GABY: Well, it's like anything else in life …some things you like, others you don't! When you come to live in a country that has a different culture to the one you grew up in, you have to try and understand the differences and adapt to them to the best of your ability. I think the most important thing to remember is respect. Have respect for other people and their beliefs, even if they are not the same as yours.

PANRIT: Have you got used to Thai culture?

GABY: Yes, I think so. I think I will always be essentially European in many of my attitudes, but I have also absorbed a lot of Asian wisdom along the way.

PANRIT: How many children do you have?

GABY: I have four children, two girls and two boys.

PANRIT: Do you speak Thai or English to your children?

GABY: I speak English with the children … I think it's better that they pick up good English from me, rather than bad Thai with an English accent!! I also speak English with my husband.

PANRIT: So, if you are speaking English with your family all the time, did you get a chance to learn Thai?

GABY: Yes, I speak English with my family all the time, but I had to speak Thai quite a lot when I was working. However, since I have stopped going to work, my Thai isn't as fluent as it used to be.

PANRIT: You are a mother of a pretty girl, so, what do you think about relationship between boys and girls in Thailand? Will you let her go out on a date or kissing or holding hands in public?

GABY: I think the relationship between boys and girls in Thailand has undergone a lot of change in the last few years. I find the double standard rather hard to deal with … it's fine for boys to do pretty much whatever they want, but girls are very restricted. As regards whether I would let my daughters go out on dates, a lot would depend on their age at the time, and your definition of a "date", though I have to say I see absolutely nothing wrong with holding hands. When I first came here, girls and boys never held hands …. But I often saw boys holding hands, and that seemed very odd to me!!!!

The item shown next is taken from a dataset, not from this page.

Estimated by a model fitted to DFT

The zinc–titanium complex (Zn(C)–Ti(Si)) in beta-SiC was studied in estimated HSE06 (remark: shallow levels aren't counted), where its ε(-/2-) − E_v equals 1.82 eV. Interstitial Li next to interstitial Ni in α-quartz GeO2 [P3121] was studied in surrogate HSE06, where its binding energy (positive means attraction) for Li(i)^{+} + Ni(i)^{0} -> (Li(i)-Ni(i))^{+} equals 0.21 eV.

PANRIT: How old do you think it is OK for a girl to go out alone on a date to the cinema?

GABY: That would depend a great deal on the maturity of the girl, and how well I knew the boy she was planning to go out with. Also whether the proposed trip was in the daytime or evening.

PANRIT: My first girlfriend was 12 when I first started chatting with her on the telephone. We had to keep it a secret from her parents. If your daughter was my girlfriend would you have let us chat on the phone if she was only 12?

GABY: Again, I suppose it depends on how you define the "girlfriend/boyfriend" thing. I think 12 is much too young to have a boyfriend …it's an age at which you should be making lots of friends, of both sexes. My younger daughter was at a co-ed school and she had friends who were boys as well as girls. I think it would be fair to say here that keeping secrets from your parents is a major mistake. They only want what is best for you, and it's better to discuss things openly rather than sneak behind their backs.

PANRIT: Do you think your decisions on this subject are different to other Thai families?

GABY: Yes, probably. I feel very blessed that so far I've had a wonderful relationship with all of my children. I've tried to bring them up to be independent and able to think for themselves, and form their own opinions. They know that they can talk to me about anything …and I do mean anything! I've seen in quite a lot of Thai families that the children have a somewhat different relationship with their parents, perhaps a little more formal. I remember when my older daughter was young, she had to write something about me for Mother's Day. One of the things she wrote was that I was like her best friend …and the teacher made her do it again. She said that you have to look up to your mother, not treat her like a friend. Perhaps that's the difference. I'm probably not as strict as most Thai parents about certain things, but I will NOT tolerate any sort of lying or sneaking around behind my back, lack of respect or rudeness.

PANRIT: Do you have any problem living in Thailand?

GABY: No major problems. Everywhere you live has its good and bad points. For me, the heat, pollution and bad traffic are a little annoying.

PANRIT: Do you miss your home country?

GABY: Sometimes. I grew up in England, and it will always have a special place in my heart.

PANRIT: Many thanks for talking with me.